Article

A Plea for Greater Dogmatic Engagement with the Old Testament

Paul R. Raabe
Monday, July 16th 2007
Jul/Aug 1999

Today, to a disconcerting degree, the disciplines of biblical scholarship and dogmatics (or systematic theology) undertake their tasks with too little interaction. I fear that some dogmaticians could not exegete their way out of a paper bag, and, as an Old Testament professor, I know that some biblical scholars could not even spell Arianism. Yet, obviously, these two disciplines desperately need each other. Therefore, I wish to press the case for reintegrating biblical theology and systematics, for leading biblical exegetes and dogmaticians into the same room and forcing them to talk theology together.

Toward this end, as an exegete, I would like to offer six reasons why dogmatics should seek more intentionally to incorporate the Old Testament into its discipline. For the first three-fourths of the Bible cannot simply be treated as background. After all, in opposition to Marcion (the second century sectarian who rejected the Old Testament and its God as imperfect), Paul reminds us that the God of ancient Israel, the Creator of heaven and earth, is "the God and Father of our Lord Jesus Christ."

- Your instructions
Using the article on dogmatics and the Old Testament, answer these questions.
1. Which two disciplines are said to undertake their tasks with too little interaction?
2. How many reasons does the writer wish to offer for dogmatics to incorporate the Old Testament more intentionally?
3. In which century is Marcion placed?

- Information provided
At the r2SCAN level, CaSi7N10 (space group Pc) shows a mean Bader charge (Ca) of 1.62 e, a mean Bader charge (Si) of 3.20 e and a mean Bader charge (N) of -2.40 e.
According to r2SCAN, Ca2Pt2ZnSn3 (space group Cm) has a mean Bader charge (Ca) of 1.39 e, a mean Bader charge (Pt) of -1.53 e, a mean Bader charge (Zn) of 0.14 e and a mean Bader charge (Sn) of 0.05 e.
According to r2SCAN+rVV10, Y3RuI3 (space group No. 11) has a mean Bader charge (Y) of 1.58 e, a mean Bader charge (Ru) of -2.42 e and a mean Bader charge (I) of -0.77 e.
At the r2SCAN+rVV10 level, HgCdSe2 (space group No. 31) shows a mean Bader charge (Hg) of 0.44 e, a mean Bader charge (Cd) of 0.81 e and a mean Bader charge (Se) of -0.63 e.
According to r2SCAN, CsLaMo2O8 (space group P-3m1) has a mean Bader charge (Cs) of 0.91 e, a mean Bader charge (La) of 2.30 e, a mean Bader charge (Mo) of 2.72 e and a mean Bader charge (O) of -1.08 e.
At the r2SCAN+rVV10 level, RbAg2NbSe4 (space group No. 40) shows a mean Bader charge (Rb) of 0.86 e, a mean Bader charge (Ag) of 0.23 e, a mean Bader charge (Nb) of 1.63 e and a mean Bader charge (Se) of -0.74 e.
According to r2SCAN, NaLi2BeF6 (space group No. 15) has a mean Bader charge (Na) of 0.91 e, a mean Bader charge (Li) of 0.92 e, a mean Bader charge (Be) of 1.78 e and a mean Bader charge (F) of -0.75 e.
At the r2SCAN level, Au8Al2Si (space group No. 71) shows a mean Bader charge (Au) of -0.59 e, a mean Bader charge (Al) of 1.87 e and a mean Bader charge (Si) of 0.99 e.
According to r2SCAN+U, calcium manganese pyrophosphate (space group No. 2) has a mean Bader charge (Ca) of 1.68 e, a mean Bader charge (Mn) of 1.62 e, a mean Bader charge (P) of 3.88 e and a mean Bader charge (O) of -1.58 e.
At the r2SCAN+U+rVV10 level, NaPbMnBr5 (space group No. 15) shows a mean Bader charge (Na) of 0.90 e, a mean Bader charge (Pb) of 1.22 e, a mean Bader charge (Mn) of 1.31 e and a mean Bader charge (Br) of -0.69 e.
At the r2SCAN level, Y2PdPt (space group No. 11) shows a mean Bader charge (Y) of 1.69 e, a mean Bader charge (Pd) of -1.55 e and a mean Bader charge (Pt) of -1.84 e.
According to r2SCAN, Zr3GeB (space group Cmcm) has a mean Bader charge (Zr) of 1.34 e, a mean Bader charge (Ge) of -1.85 e and a mean Bader charge (B) of -2.19 e.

- Written answer
1. Biblical scholarship and dogmatics (or systematic theology).
2. Six.
3. The second century.